A supermassive black hole at the centre of the Milky Way is gradually destroying entire worlds on a daily basis, a new study has claimed.
The study led by Dr Kastytis Zubovas from the University of Leicester in the United Kingdom, said Sagittarius A, a giant black hole 26,000 light-years from Earth, flares up in spectacular daily displays of x-rays and infrared radiation after the cosmic cannibal.
Writing on the pre-press website ArXiv.org, Zubovas and colleagues propose Sagittarius A, which is 4,000,000 times the mass of the Sun, is destroying planets and asteroids that have formed in a torus of dust and gas around the black hole, ABC Science reported.
They claim these clouds are a mixture of primordial chemicals and the remains of stars that have already been shredded by the black hole.
That’s a similar environment to the proto-planetary disks around stars in which planets form.
This hypothesis has raised the possibility that planetary systems could be evolving around the Milky Way’s central black hole in the same way that they would around a star.

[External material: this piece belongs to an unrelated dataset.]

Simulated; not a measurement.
{"formula": "BaB2O4", "space_group": "Pbcn", "property": "infrared spectrum", "method": {"name": "r²SCAN, from the harmonic vibrations at Γ and the Born charges", "program": "dft", "known_error": "In our tests of r²SCAN on 200 measured infrared and Raman lines of 41 crystals, half of the frequencies were within 1.6% and nine in ten within 7%, soft ones worst, but no intensity was compared with a measurement."}, "notes": ["By symmetry, the optical modes are 10Ag + 11B1g + 10B2g + 11B3g, seen in Raman spectra alone; 10B1u + 9B2u + 10B3u, seen in infrared spectra alone; and 10Au, seen in neither.", "Only a few kinds of bond are examined in naming a mode's motion, so it may also stretch others.", "The lines are at their harmonic, transverse frequencies. Stability away from Γ wasn't calculated. Intensities are areas, averaged over directions and for a mole of the formula as it's written. A relative one has the largest as 100, and is null where symmetry forbids the line. Brackets give the direction of the field that is absorbed. Only the main shares of the kinetic energy are given.", "The remaining notes are on the crystal's structure and ground state.", "The gap in r²SCAN is typically 20 to 30% too narrow, by our tests."], "structure": {"cell": {"a": 12.502, "b": 4.415, "c": 7.155}, "sites": [["Ba", "4c", 0, 0.24, 0.25], ["B", "8d", 0.1964, 0.3296, 0.6181], ["O", "8d", 0.0962, 0.2404, 0.5898], ["O", "8d", 0.2143, 0.3559, 0.1369]], "relaxed_in": "r²SCAN", "starting_structure": "a guess, made by putting other elements into another crystal's structure, and relaxing or resizing it with learned potentials"}, "values": {"infrared_active_lines": 29, "strongest_line_cm-1": 1388, "its_intensity_km_per_mol": 2763, "total_intensity_km_per_mol": 6125, "highest_polar_longitudinal_frequency_cm-1": 1560, "lines": [{"frequency_cm-1": 36, "symmetry": "B3g", "relative_intensity": null, "raman_active": true, "kinetic_energy": "O 63%, B 20%, Ba 17%"}, {"frequency_cm-1": 37, "symmetry": "B3u (∥ a)", "relative_intensity": 0, "raman_active": false, "kinetic_energy": "Ba 81%, O 17%"}, {"frequency_cm-1": 53, "symmetry": "Ag", "relative_intensity": null, "raman_active": true, "kinetic_energy": "Ba 55%, O 33%"}, {"frequency_cm-1": 55, "symmetry": "B2u (∥ b)", "relative_intensity": 0, "raman_active": false, "kinetic_energy": "O 78%, B 22%"}, {"frequency_cm-1": 59, "symmetry": "B1g", "relative_intensity": null, "raman_active": true, "kinetic_energy": "Ba 70%, O 23%"}, {"frequency_cm-1": 79, "symmetry": "Ag", "relative_intensity": null, "raman_active": true, "kinetic_energy": "O 74%, B 20%"}, {"frequency_cm-1": 81, "symmetry": "Au", "relative_intensity": null, "raman_active": false, "kinetic_energy": "Ba 98%"}, {"frequency_cm-1": 83, "symmetry": "B1u (∥ c)", "relative_intensity": 0, "raman_active": false, "kinetic_energy": "O 67%, Ba 19%"}, {"frequency_cm-1": 93, "symmetry": "B3g", "relative_intensity": null, "raman_active": true, "kinetic_energy": "Ba 66%, O 30%"}, {"frequency_cm-1": 96, "symmetry": "B2g", "relative_intensity": null, "raman_active": true, "kinetic_energy": "Ba 98%"}, {"frequency_cm-1": 120, "symmetry": "B1g", "relative_intensity": null, "raman_active": true, "kinetic_energy": "Ba 87%"}, {"frequency_cm-1": 125, "symmetry": "B1u (∥ c)", "relative_intensity": 0, "raman_active": false, "kinetic_energy": "O 69%, B 25%"}, {"frequency_cm-1": 130, "symmetry": "B3g", "relative_intensity": null, "raman_active": true, "kinetic_energy": "O 63%, B 23%"}, {"frequency_cm-1": 138, "symmetry": "Au", "relative_intensity": null, "raman_active": false, "kinetic_energy": "O 88%"}, {"frequency_cm-1": 141, "symmetry": "B2u (∥ b)", "relative_intensity": 4, "raman_active": false, "kinetic_energy": "O 46%, Ba 37%, B 17%"}, {"frequency_cm-1": 142, "symmetry": "Ag", "relative_intensity": null, "raman_active": true, "kinetic_energy": "O 47%, Ba 37%, B 16%"}, {"frequency_cm-1": 142, "symmetry": "B1u (∥ c)", "relative_intensity": 0, "raman_active": false, "kinetic_energy": "Ba 93%"}, {"frequency_cm-1": 144, "symmetry": "B3g", "relative_intensity": null, "raman_active": true, "kinetic_energy": "Ba 90%"}, {"frequency_cm-1": 147, "symmetry": "B1g", "relative_intensity": null, "raman_active": true, "kinetic_energy": "O 87%"}, {"frequency_cm-1": 150, "symmetry": "B3u (∥ a)", "relative_intensity": 0, "raman_active": false, "kinetic_energy": "O 90%"}, {"frequency_cm-1": 151, "symmetry": "B2g", "relative_intensity": null, "raman_active": true, "kinetic_energy": "O 97%"}, {"frequency_cm-1": 175, "symmetry": "Au", "relative_intensity": null, "raman_active": false, "kinetic_energy": "O 88%"}, {"frequency_cm-1": 178, "symmetry": "B3u (∥ a)", "relative_intensity": 3, "raman_active": false, "kinetic_energy": "O 65%, Ba 26%"}, {"frequency_cm-1": 179, "symmetry": "B1g", "relative_intensity": null, "raman_active": true, "kinetic_energy": "O 65%, Ba 26%"}, {"frequency_cm-1": 180, "symmetry": "B3g", "relative_intensity": null, "raman_active": true, "kinetic_energy": "O 80%"}, {"frequency_cm-1": 185, "symmetry": "B1u (∥ c)", "relative_intensity": 5, "raman_active": false, "kinetic_energy": "O 76%, Ba 19%"}, {"frequency_cm-1": 192, "symmetry": "B1g", "relative_intensity": null, "raman_active": true, "kinetic_energy": "O 83%"}, {"frequency_cm-1": 192, "symmetry": "B2g", "relative_intensity": null, "raman_active": true, "kinetic_energy": "O 76%, B 24%"}, {"frequency_cm-1": 194, "symmetry": "B3u (∥ a)", "relative_intensity": 4, "raman_active": false, "kinetic_energy": "O 67%, Ba 23%"}, {"frequency_cm-1": 214, "symmetry": "B2g", "relative_intensity": null, "raman_active": true, "kinetic_energy": "O 90%"}, {"frequency_cm-1": 215, "symmetry": "Ag", "relative_intensity": null, "raman_active": true, "kinetic_energy": "O 93%"}, {"frequency_cm-1": 268, "symmetry": "B2u (∥ b)", "relative_intensity": 0, "raman_active": false, "kinetic_energy": "O 92%"}, {"frequency_cm-1": 271, "symmetry": "Au", "relative_intensity": null, "raman_active": false, "kinetic_energy": "O 88%"}, {"frequency_cm-1": 289, "symmetry": "B3g", "relative_intensity": null, "raman_active": true, "kinetic_energy": "O 94%"}, {"frequency_cm-1": 291, "symmetry": "B1u (∥ c)", "relative_intensity": 0, "raman_active": false, "kinetic_energy": "O 93%"}, {"frequency_cm-1": 291, "symmetry": "B2u (∥ b)", "relative_intensity": 2, "raman_active": false, "kinetic_energy": "O 94%"}, {"frequency_cm-1": 294, "symmetry": "Ag", "relative_intensity": null, "raman_active": true, "kinetic_energy": "O 94%"}, {"frequency_cm-1": 369, "symmetry": "Au", "relative_intensity": null, "raman_active": false, "kinetic_energy": "O 96%"}, {"frequency_cm-1": 372, "symmetry": "B2g", "relative_intensity": null, "raman_active": true, "kinetic_energy": "O 96%"}, {"frequency_cm-1": 377, "symmetry": "B3u (∥ a)", "relative_intensity": 0, "raman_active": false, "kinetic_energy": "O 96%"}, {"frequency_cm-1": 381, "symmetry": "B1g", "relative_intensity": null, "raman_active": true, "kinetic_energy": "O 96%"}, {"frequency_cm-1": 622, "symmetry": "B2u (∥ b)", "relative_intensity": 5, "raman_active": false, "kinetic_energy": "O 70%, B 30%"}, {"frequency_cm-1": 623, "symmetry": "Ag", "relative_intensity": null, "raman_active": true, "kinetic_energy": "O 70%, B 30%"}, {"frequency_cm-1": 624, "symmetry": "B3g", "relative_intensity": null, "raman_active": true, "kinetic_energy": "O 70%, B 30%"}, {"frequency_cm-1": 627, "symmetry": "B1u (∥ c)", "relative_intensity": 0, "raman_active": false, "kinetic_energy": "O 70%, B 30%"}, {"frequency_cm-1": 672, "symmetry": "B1g", "relative_intensity": null, "raman_active": true, "kinetic_energy": "O 64%, B 36%"}, {"frequency_cm-1": 672, "symmetry": "Au", "relative_intensity": null, "raman_active": false, "kinetic_energy": "O 64%, B 36%"}, {"frequency_cm-1": 673, "symmetry": "B3u (∥ a)", "relative_intensity": 0, "raman_active": false, "kinetic_energy": "O 54%, B 46%"}, {"frequency_cm-1": 673, "symmetry": "Ag", "relative_intensity": null, "raman_active": true, "kinetic_energy": "O 59%, B 41%"}, {"frequency_cm-1": 673, "symmetry": "B2g", "relative_intensity": null, "raman_active": true, "kinetic_energy": "O 53%, B 47%"}, {"frequency_cm-1": 673, "symmetry": "B1u (∥ c)", "relative_intensity": 3, "raman_active": false, "kinetic_energy": "O 58%, B 42%"}, {"frequency_cm-1": 681, "symmetry": "B3g", "relative_intensity": null, "raman_active": true, "kinetic_energy": "O 74%, B 26%"}, {"frequency_cm-1": 681, "symmetry": "B2u (∥ b)", "relative_intensity": 7, "raman_active": false, "kinetic_energy": "O 74%, B 26%"}, {"frequency_cm-1": 707, "symmetry": "B3u (∥ a)", "relative_intensity": 0, "raman_active": false, "kinetic_energy": "B 55%, O 45%"}, {"frequency_cm-1": 707, "symmetry": "B1g", "relative_intensity": null, "raman_active": true, "kinetic_energy": "B 64%, O 36%"}, {"frequency_cm-1": 708, "symmetry": "B2g", "relative_intensity": null, "raman_active": true, "kinetic_energy": "B 53%, O 47%"}, {"frequency_cm-1": 710, "symmetry": "Au", "relative_intensity": null, "raman_active": false, "kinetic_energy": "B 63%, O 37%"}, {"frequency_cm-1": 720, "symmetry": "B1u (∥ c)", "relative_intensity": 5, "raman_active": false, "kinetic_energy": "O 50%, B 50%"}, {"frequency_cm-1": 720, "symmetry": "Ag", "relative_intensity": null, "raman_active": true, "kinetic_energy": "O 50%, B 50%"}, {"frequency_cm-1": 754, "symmetry": "B3g", "relative_intensity": null, "raman_active": true, "kinetic_energy": "B 63%, O 37%"}, {"frequency_cm-1": 756, "symmetry": "B2u (∥ b)", "relative_intensity": 0, "raman_active": false, "kinetic_energy": "B 61%, O 39%"}, {"frequency_cm-1": 1076, "symmetry": "B3u (∥ a)", "relative_intensity": 0, "raman_active": false, "kinetic_energy": "O 92%", "motion": "stretches B–O"}, {"frequency_cm-1": 1077, "symmetry": "B2g", "relative_intensity": null, "raman_active": true, "kinetic_energy": "O 92%", "motion": "stretches B–O"}, {"frequency_cm-1": 1079, "symmetry": "Au", "relative_intensity": null, "raman_active": false, "kinetic_energy": "O 95%", "motion": "stretches B–O"}, {"frequency_cm-1": 1079, "symmetry": "B1g", "relative_intensity": null, "raman_active": true, "kinetic_energy": "O 95%", "motion": "stretches B–O"}, {"frequency_cm-1": 1130, "symmetry": "B3g", "relative_intensity": null, "raman_active": true, "kinetic_energy": "B 50%, O 50%", "motion": "stretches B–O"}, {"frequency_cm-1": 1130, "symmetry": "B2u (∥ b)", "relative_intensity": 77, "raman_active": false, "kinetic_energy": "B 50%, O 50%", "motion": "stretches B–O"}, {"frequency_cm-1": 1131, "symmetry": "Ag", "relative_intensity": null, "raman_active": true, "kinetic_energy": "O 50%, B 50%", "motion": "stretches B–O"}, {"frequency_cm-1": 1131, "symmetry": "B1u (∥ c)", "relative_intensity": 0, "raman_active": false, "kinetic_energy": "O 50%, B 50%", "motion": "stretches B–O"}, {"frequency_cm-1": 1160, "symmetry": "B1g", "relative_intensity": null, "raman_active": true, "kinetic_energy": "B 87%", "motion": "stretches B–O"}, {"frequency_cm-1": 1164, "symmetry": "B3u (∥ a)", "relative_intensity": 0, "raman_active": false, "kinetic_energy": "B 84%, O 16%", "motion": "stretches B–O"}, {"frequency_cm-1": 1165, "symmetry": "Au", "relative_intensity": null, "raman_active": false, "kinetic_energy": "B 86%", "motion": "stretches B–O"}, {"frequency_cm-1": 1166, "symmetry": "B2g", "relative_intensity": null, "raman_active": true, "kinetic_energy": "B 84%, O 16%", "motion": "stretches B–O"}, {"frequency_cm-1": 1387, "symmetry": "B1g", "relative_intensity": null, "raman_active": true, "kinetic_energy": "B 71%, O 29%", "motion": "stretches B–O"}, {"frequency_cm-1": 1388, "symmetry": "B3u (∥ a)", "relative_intensity": 100, "raman_active": false, "kinetic_energy": "B 72%, O 28%", "motion": "stretches B–O"}, {"frequency_cm-1": 1396, "symmetry": "Au", "relative_intensity": null, "raman_active": false, "kinetic_energy": "B 71%, O 29%", "motion": "stretches B–O"}, {"frequency_cm-1": 1432, "symmetry": "B3g", "relative_intensity": null, "raman_active": true, "kinetic_energy": "B 71%, O 29%", "motion": "stretches B–O"}, {"frequency_cm-1": 1436, "symmetry": "B2u (∥ b)", "relative_intensity": 2, "raman_active": false, "kinetic_energy": "B 71%, O 29%", "motion": "stretches B–O"}, {"frequency_cm-1": 1462, "symmetry": "B1u (∥ c)", "relative_intensity": 2, "raman_active": false, "kinetic_energy": "B 70%, O 30%", "motion": "stretches B–O"}, {"frequency_cm-1": 1464, "symmetry": "Ag", "relative_intensity": null, "raman_active": true, "kinetic_energy": "B 70%, O 30%", "motion": "stretches B–O"}, {"frequency_cm-1": 1561, "symmetry": "B2g", "relative_intensity": null, "raman_active": true, "kinetic_energy": "B 69%, O 31%", "motion": "stretches B–O"}]}, "ground_state": {"method": "r²SCAN", "program": "dft", "energy_above_hull_meV_per_atom": 18, "magnetic_order": "none"}, "notes_on_the_results": {"notes": ["The Born charges, as means over directions and each element's atoms, are 2.65 for Ba, 2.19 for B and −1.76 for O. A line's dipole needn't follow from the mean Born charges, since their principal values run from 0.66 to 3.05 for B and from −3.03 to −0.60 for O.", "The remaining notes are on the crystal's structure and ground state.", "The crystal lies 18 meV per atom above another structure of this formula, one from our own calculations in space group P2_1/c.", "Another structure of this formula, a measured one (COD 2015570) in space group R3c, lies 9 meV per atom below the crystal."]}, "run_times": {"this_property": ["r²SCAN DFPT Γ-point phonons, permittivity and Born charges with their ground state (28 atoms, 30 k-points, further k-points of its own for the field's response): 64 s on 16 vCPUs (Intel Xeon)."]}}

While this region may be conducive to the formation of planets and asteroids, Zubovas and colleagues point out that it’s also an area where these bodies are destroyed as they move too close to the central black hole.
When this happens, a burst of x-rays and infrared radiation a hundred times greater than normal background energy is detected coming from Sagittarius A, they report.
But the radiation released as the planets and asteroids are destroyed is just a tiny fraction of the levels released when a star falls into the black hole, an event which is estimated to happen once every 100,000 years.